## Task item
Using the discussion below about disks and a JBOD, answer these:
(a) What date and time are given for the post, in UTC?
(b) Which two commands let the poster see all of the expected devices?
(c) At least how long has the situation been going on, as far as the poster can remember?

Discussion:
Not all disks come back after power cycling a JBOD
(too old to reply)
Alan Somers
2020-03-30 16:05:30 UTC
Permalink
If I remove a hot-swappable SCSI drive and reinsert it, FreeBSD always
seems to handle that just fine. But if instead I unplug or power off an
entire JBOD, then reattach it, frequently FreeBSD fails to fails to
recreate all of the device nodes. Using "mpsutil show devices" or "mprutil
show devices" I can see all of the devices that I'm expecting. However,
"camcontrol devlist" doesn't show them, and "camcontrol rescan" doesn't
help.

This has been the situation for as long as I can remember, several years at
least. But now it's starting to cause problems for me. Before I try to
debug this myself, does anybody know anything about the problem?

## Data
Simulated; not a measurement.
{"material": "amorphous SiO₂/largely crystalline HfO₂ with an oxide layer of 75% B and 25% Tm", "family": "dipole layers between amorphous silica and largely crystalline hafnia", "design": {"dopant": "Tm", "codopant": "B", "share": 75}, "added_cations_1e14_per_cm2": {"B": 5.44, "Tm": 1.81}, "method": "Learned potentials made this structure. NEP89 quenched the two films, and PET-MAD relaxed them, and then, with every mass set to 25 u, melted the middle of the stack at 5000 K, held it at 3200 K for 4.5 ps, cooled it to 1400 K in 9 ps and then to 100 K, and relaxed it. r²SCAN in our DFT code at 500 eV (PAW, Γ point, dipole correction) then relaxed it for up to 12 steps, towards 0.12 eV/Å. Atoms tagged 0 stayed where the potentials put them, and those tagged 2 moved as one body. The undoped stacks' and crystalline oxides' values were calculated beforehand in our DFT code, with the same PAW files. A threshold shift is the vacuum step of a blank, which is the same stack with a layer of HfO₂, less this stack's. The learned potential is poor for open 4f shells, so it melted Lu in place of Tm, and only the DFT relaxation tells the two apart. There Tm is trivalent, with its 4f electrons held in the core, so their levels are left out of the gap.", "check_against_measurements": "This method missed its check: for six elements, differences between mean shifts were 0.32 V off, where 0.25 was allowed and predicting no change gives 0.44. That supports a large change's direction, and not its size. The other quantities are unchecked. No measured shift was compared for B. No measured shift was compared for Tm.", "limits": "There is no silicon channel, gate metal or fixed charge, and the layer was put at the interface by hand. The potentials have no explicit long-range electrostatics. PET-MAD's energies favour large dipoles more than r²SCAN's do, so it probably exaggerates differences between layers. The slab's free faces can set its gap. The melt's height is fixed by an assumed volume for each oxide, which the added thickness mostly repeats.", "note": "This is one small glass. Its step scatters from glass to glass by 0.6 to 1.2 V, depending on the layer, so only the mean of many is a prediction. A state's shares are as our DFT code divides it among the atoms, and another division would give other shares.", "caution": "Some of these results are doubtful; see the notes after them.", "zero_of_the_shifts": "The blank only adds HfO₂ to HfO₂, which should shift nothing, yet its vacuum step lies 0.26 ± 0.05 V from that of the stack with no layer, for an unknown cause. So the zero of these shifts is unsure by about that much, and those from the blank were mostly more negative than the measured ones. This layer's mean shift is negative from the blank and positive from the stack with no layer, so the calculation doesn't show which way it moves a threshold.", "threshold_shift_of_all_cells_V": {"mean": -0.228, "standard_error": 0.086, "cells": 127, "mean_from_the_stack_with_no_layer": 0.036}, "r2SCAN": {"vacuum_step_hafnia_less_silica_eV": -1.555, "slab_gap_eV": 4.093, "highest_filled_state_shares": {"O": 0.95, "Si": 0.02, "Hf": 0.0, "B": 0.0, "Tm": 0.02}, "lowest_empty_state_shares": {"O": 0.39, "Si": 0.0, "Hf": 0.61, "B": 0.0, "Tm": 0.0}, "threshold_shift_V": -0.275, "largest_force_left_eV_per_angstrom": 0.058, "dopants": {"B": {"effective_coordination_number": 2.99, "oxygen_bond_angstrom": 1.37, "share_of_its_oxygens_on_Si": 0.29, "share_of_its_oxygens_on_Hf": 0.65}, "Tm": {"effective_coordination_number": 4.56, "oxygen_bond_angstrom": 2.156, "share_of_its_oxygens_on_Si": 0.6, "share_of_its_oxygens_on_Hf": 0.5}}, "Si_O_Si_bridges": 41, "oxygens_on_one_Si": 14, "O_O_bonds": 0}, "structure_from_the_learned_potentials": {"cell_angstrom": [10.5, 10.5, 29.0], "elements": "O O Si O O Si O O O O Si Si O Si O O Si Si Si O Si O O O Si Si O O O O Si Si O O O O Si O O O O O Si O Si Si O Si O O O O Si O O O O O O O O Si O Si Si Si O O Si O O O O O Hf O O O O O O Hf Hf Hf Hf O Hf Hf O O O O O O O Hf O Hf O O O O O O Hf O Hf Hf O O Hf O Hf O O O O O Hf Hf Hf O O Hf O O O Hf O O O Hf Hf O O Hf O O O O Hf Hf O O O O O O B O O O B O O B Tm B Tm O O B O B", "tags": "10011100110111100111001010010100011010000001010000110001011001111111010121122121211112211111222221211221122211222122111111112222111221221211222211111111111111111111", "positions_angstrom": [[8.839, 3.477, 9.786], [4.109, 6.675, 7.534], [1.584, 4.051, 8.058], [9.184, 0.322, 11.852], [5.061, 3.401, 10.298], [1.925, 3.532, 10.81], [2.352, 7.379, 5.781], [8.678, 5.124, 7.675], [2.58, 2.146, 10.195], [8.693, 3.062, 12.419], [1.629, 8.667, 6.502], [9.416, 6.649, 12.626], [8.294, 6.213, 13.684], [1.6, 8.73, 9.736], [3.853, 6.786, 15.254], [1.655, 8.47, 8.128], [7.398, 9.168, 8.591], [2.914, 6.299, 11.485], [8.156, 1.465, 12.348], [7.681, 1.262, 13.87], [3.836, 0.393, 6.359], [2.869, 3.189, 7.59], [2.423, 4.735, 11.854], [0.127, 3.354, 7.893], [3.401, 6.448, 16.804], [7.943, 5.652, 6.311], [7.91, 9.407, 5.491], [0.119, 9.214, 10.208], [6.96, 10.434, 7.67], [2.066, 7.419, 10.633], [5.672, 6.67, 7.954], [6.789, 10.482, 6.05], [5.194, 10.15, 5.809], [2.565, 10.016, 9.943], [4.059, 10.124, 16.294], [5.534, 3.272, 6.716], [9.227, 9.387, 11.025], [0.074, 8.82, 6.014], [6.182, 8.06, 8.65], [6.534, 6.389, 6.623], [7.602, 4.289, 5.438], [2.514, 9.981, 6.107], [3.943, 3.288, 6.36], [4.753, 0.815, 10.428], [9.007, 8.393, 6.216], [2.721, 10.047, 15.31], [3.984, 0.674, 7.965], [2.973, 6.073, 6.528], [8.116, 2.613, 7.341], [3.692, 1.853, 5.606], [0.461, 3.133, 11.36], [1.754, 4.523, 9.563], [9.042, 3.619, 8.189], [3.614, 4.779, 5.706], [7.008, 1.477, 5.405], [6.474, 5.035, 11.678], [8.846, 6.849, 5.664], [4.279, 6.062, 10.688], [9.458, 5.436, 11.453], [8.65, 8.45, 7.815], [5.913, 5.393, 8.922], [3.416, 0.826, 9.54], [6.893, 1.648, 11.384], [9.518, 3.862, 11.209], [5.34, 2.086, 11.228], [5.487, 4.98, 10.441], [9.026, 8.088, 11.943], [4.687, 2.352, 12.675], [7.038, 2.917, 6.175], [7.94, 9.555, 10.04], [1.665, 5.462, 7.28], [3.214, 6.829, 13.022], [0.545, 5.984, 23.588], [5.665, 3.789, 14.963], [3.138, 4.444, 19.276], [8.185, 7.725, 21.58], [5.465, 0.73, 21.775], [3.816, 2.549, 19.85], [8.23, 2.474, 23.534], [7.069, 9.541, 19.381], [0.54, 2.484, 23.594], [0.408, 9.71, 17.915], [2.545, 7.637, 19.591], [0.19, 5.705, 17.877], [6.591, 3.127, 16.614], [0.538, 9.487, 23.595], [6.937, 4.225, 23.161], [8.624, 7.876, 19.243], [1.59, 3.924, 18.034], [8.89, 9.008, 17.388], [4.693, 1.981, 16.434], [6.669, 7.092, 18.618], [8.185, 4.223, 21.576], [8.229, 9.47, 23.54], [5.464, 4.23, 21.771], [1.687, 7.735, 23.166], [0.215, 0.732, 21.778], [3.177, 0.621, 19.466], [2.935, 7.741, 21.579], [8.179, 3.897, 15.525], [6.628, 9.03, 16.66], [8.185, 0.722, 21.582], [5.464, 7.733, 21.773], [9.36, 2.409, 20.054], [5.531, 8.86, 18.301], [0.212, 7.735, 21.779], [4.349, 2.481, 22.06], [6.936, 7.726, 23.164], [1.426, 9.635, 16.202], [7.329, 1.352, 16.19], [1.685, 0.735, 23.169], [8.234, 5.969, 23.534], [9.6, 2.479, 22.063], [4.88, 0.453, 18.238], [5.788, 2.478, 23.588], [2.981, 9.486, 23.539], [9.683, 0.881, 17.982], [1.832, 1.106, 18.054], [8.223, 3.976, 19.482], [0.402, 2.438, 17.474], [3.944, 2.594, 14.495], [4.206, 9.298, 19.948], [2.716, 0.972, 14.6], [8.229, 0.739, 19.421], [2.936, 4.233, 21.575], [2.986, 5.985, 23.53], [2.983, 2.488, 23.537], [9.602, 5.979, 22.062], [10.289, 5.037, 15.808], [9.551, 9.591, 19.927], [4.062, 6.104, 20.006], [9.598, 9.482, 22.066], [6.934, 0.725, 23.166], [8.598, 6.434, 17.533], [5.792, 5.979, 23.585], [4.353, 5.982, 22.057], [9.206, 5.911, 19.894], [0.214, 4.23, 21.777], [0.234, 7.716, 18.491], [3.728, 7.717, 17.822], [1.69, 4.232, 23.164], [4.348, 9.482, 22.064], [5.787, 9.478, 23.592], [2.935, 0.739, 21.582], [1.601, 5.868, 19.472], [1.773, 6.389, 16.62], [2.579, 3.859, 14.601], [3.97, 5.11, 17.478], [7.337, 6.098, 17.905], [9.574, 3.928, 18.044], [3.078, 8.851, 14.245], [6.894, 4.795, 17.965], [3.435, 7.559, 14.16], [8.334, 9.944, 15.275], [7.13, 2.371, 18.738], [4.554, 0.729, 16.932], [1.458, 5.558, 14.578], [7.806, 0.69, 15.107], [7.188, 4.523, 13.541], [1.782, 9.529, 19.426], [10.243, 2.69, 15.645], [7.945, 9.302, 16.44], [0.401, 6.668, 13.217], [9.547, 3.88, 15.653]]}, "structure_after_r2SCAN": {"cell_angstrom": [10.5, 10.5, 29.0], "elements": "O O Si O O Si O O O O Si Si O Si O O Si Si Si O Si O O O Si Si O O O O Si Si O O O O Si O O O O O Si O Si Si O Si O O O O Si O O O O O O O O Si O Si Si Si O O Si O O O O O Hf O O O O O O Hf Hf Hf Hf O Hf Hf O O O O O O O Hf O Hf O O O O O O Hf O Hf Hf O O Hf O Hf O O O O O Hf Hf Hf O O Hf O O O Hf O O O Hf Hf O O Hf O O O O Hf Hf O O O O O O B O O O B O O B Tm B Tm O O B O B", "tags": "10011100110111100111001010010100011010000001010000110001011001111111010121122121211112211111222221211221122211222122111111112222111221221211222211111111111111111111", "positions_angstrom": [[8.829, 3.46, 9.782], [4.109, 6.675, 7.534], [1.584, 4.051, 8.058], [9.302, 0.214, 11.844], [5.268, 3.282, 10.207], [1.92, 3.449, 10.802], [2.352, 7.379, 5.781], [8.678, 5.124, 7.675], [2.66, 2.114, 10.206], [8.726, 2.92, 12.405], [1.629, 8.667, 6.502], [9.506, 6.603, 12.657], [8.403, 6.221, 13.753], [1.647, 8.681, 9.735], [4.299, 6.64, 15.108], [1.655, 8.47, 8.128], [7.398, 9.168, 8.591], [2.921, 6.191, 11.45], [8.23, 1.315, 12.324], [7.732, 1.049, 13.824], [3.836, 0.393, 6.359], [2.869, 3.189, 7.59], [2.336, 4.657, 11.894], [0.127, 3.354, 7.893], [3.791, 6.209, 16.614], [7.943, 5.652, 6.311], [7.91, 9.407, 5.491], [0.162, 9.123, 10.196], [6.96, 10.434, 7.67], [2.144, 7.362, 10.61], [5.672, 6.67, 7.954], [6.789, 10.482, 6.05], [5.194, 10.15, 5.809], [2.602, 9.97, 9.958], [4.428, 9.912, 16.168], [5.534, 3.272, 6.716], [9.274, 9.295, 11.003], [0.074, 8.82, 6.014], [6.182, 8.06, 8.65], [6.534, 6.389, 6.623], [7.602, 4.289, 5.438], [2.514, 9.981, 6.107], [3.943, 3.288, 6.36], [4.807, 0.721, 10.411], [9.007, 8.393, 6.216], [3.092, 9.856, 15.19], [3.984, 0.674, 7.965], [2.973, 6.073, 6.528], [8.116, 2.613, 7.341], [3.692, 1.853, 5.606], [0.461, 2.994, 11.305], [1.756, 4.477, 9.581], [9.042, 3.619, 8.189], [3.614, 4.779, 5.706], [7.008, 1.477, 5.405], [6.54, 4.996, 11.653], [8.846, 6.849, 5.664], [4.246, 5.822, 10.663], [9.485, 5.296, 11.572], [8.65, 8.45, 7.815], [5.913, 5.393, 8.922], [3.458, 0.773, 9.547], [7.012, 1.459, 11.305], [9.528, 3.747, 11.208], [5.488, 1.978, 11.152], [5.556, 4.88, 10.416], [9.062, 7.982, 11.896], [4.884, 2.306, 12.603], [7.038, 2.917, 6.175], [7.976, 9.506, 10.041], [1.665, 5.462, 7.28], [3.329, 6.636, 12.99], [0.967, 5.745, 23.428], [5.938, 3.637, 14.936], [3.544, 4.208, 19.102], [8.607, 7.486, 21.42], [5.887, 0.491, 21.615], [4.21, 2.312, 19.685], [8.652, 2.234, 23.374], [7.477, 9.308, 19.237], [0.962, 2.245, 23.434], [0.806, 9.485, 17.775], [2.968, 7.399, 19.435], [0.596, 5.475, 17.685], [6.929, 2.918, 16.524], [0.96, 9.247, 23.435], [7.359, 3.985, 23.001], [9.038, 7.646, 19.085], [1.992, 3.685, 17.866], [9.274, 8.813, 17.239], [5.044, 1.771, 16.343], [7.082, 6.864, 18.466], [8.607, 3.983, 21.416], [8.652, 9.231, 23.38], [5.886, 3.99, 21.611], [2.109, 7.496, 23.006], [0.637, 0.493, 21.618], [3.583, 0.386, 19.301], [3.357, 7.502, 21.419], [8.476, 3.687, 15.385], [7.006, 8.792, 16.518], [8.607, 0.482, 21.422], [5.886, 7.494, 21.613], [9.776, 2.171, 19.898], [5.941, 8.61, 18.166], [0.635, 7.495, 21.619], [4.771, 2.241, 21.901], [7.358, 7.486, 23.004], [1.801, 9.396, 16.054], [7.68, 1.124, 16.163], [2.107, 0.495, 23.009], [8.656, 5.73, 23.375], [10.022, 2.24, 21.903], [5.303, 0.212, 18.102], [6.21, 2.239, 23.428], [3.403, 9.247, 23.379], [10.108, 0.674, 17.828], [2.24, 0.875, 17.895], [8.658, 3.746, 19.33], [0.819, 2.211, 17.255], [4.235, 2.45, 14.455], [4.613, 9.051, 19.795], [3.049, 0.803, 14.531], [8.636, 0.516, 19.245], [3.358, 3.993, 21.415], [3.408, 5.746, 23.37], [3.405, 2.248, 23.377], [10.024, 5.739, 21.902], [10.607, 4.802, 15.634], [9.972, 9.363, 19.761], [4.478, 5.859, 19.84], [10.02, 9.242, 21.906], [7.356, 0.486, 23.006], [9.002, 6.207, 17.38], [6.214, 5.739, 23.425], [4.775, 5.742, 21.897], [9.63, 5.675, 19.738], [0.636, 3.99, 21.617], [0.617, 7.479, 18.306], [4.117, 7.462, 17.659], [2.112, 3.993, 23.004], [4.77, 9.243, 21.904], [6.209, 9.238, 23.432], [3.358, 0.5, 21.422], [2.019, 5.643, 19.281], [2.168, 6.143, 16.4], [2.864, 3.695, 14.605], [4.362, 4.873, 17.301], [7.747, 5.87, 17.754], [9.991, 3.682, 17.878], [3.467, 8.692, 14.107], [7.297, 4.572, 17.838], [3.754, 7.386, 14.067], [8.664, 9.761, 15.128], [7.524, 2.162, 18.639], [4.939, 0.504, 16.809], [1.707, 5.383, 14.33], [8.058, 0.478, 15.033], [7.347, 4.492, 13.507], [2.198, 9.284, 19.265], [10.527, 2.453, 15.471], [8.32, 9.085, 16.29], [0.517, 6.642, 13.16], [9.846, 3.65, 15.498]]}, "notes_on_the_results": {"known_limit": "Where our DFT code holds a lanthanide's 4f shell in the core, it uses pslibrary's PAW files with an added f projector. That projector was set by agreement with VASP, so a repeat in VASP isn't wholly independent. "}, "run_times": ["melt and quench of 2 cells with the learned potential PET-MAD, 64 runs (164 atoms): 2,099 to 4,952 s each on 4 vCPUs (AMD EPYC, Intel Xeon).", "r²SCAN relaxation in our DFT code, 128 runs (164 atoms): 104 to 811 s each on 16 vCPUs (AMD EPYC, Intel Xeon).", "HSE06 single point in our DFT code, 4 runs (164 atoms): 453 to 1,046 s each on 16 vCPUs (AMD EPYC, Intel Xeon)."]}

## Worked solution
(a) 2020-03-30 16:05:30 UTC
(b) "mpsutil show devices" and "mprutil show devices"
(c) Several years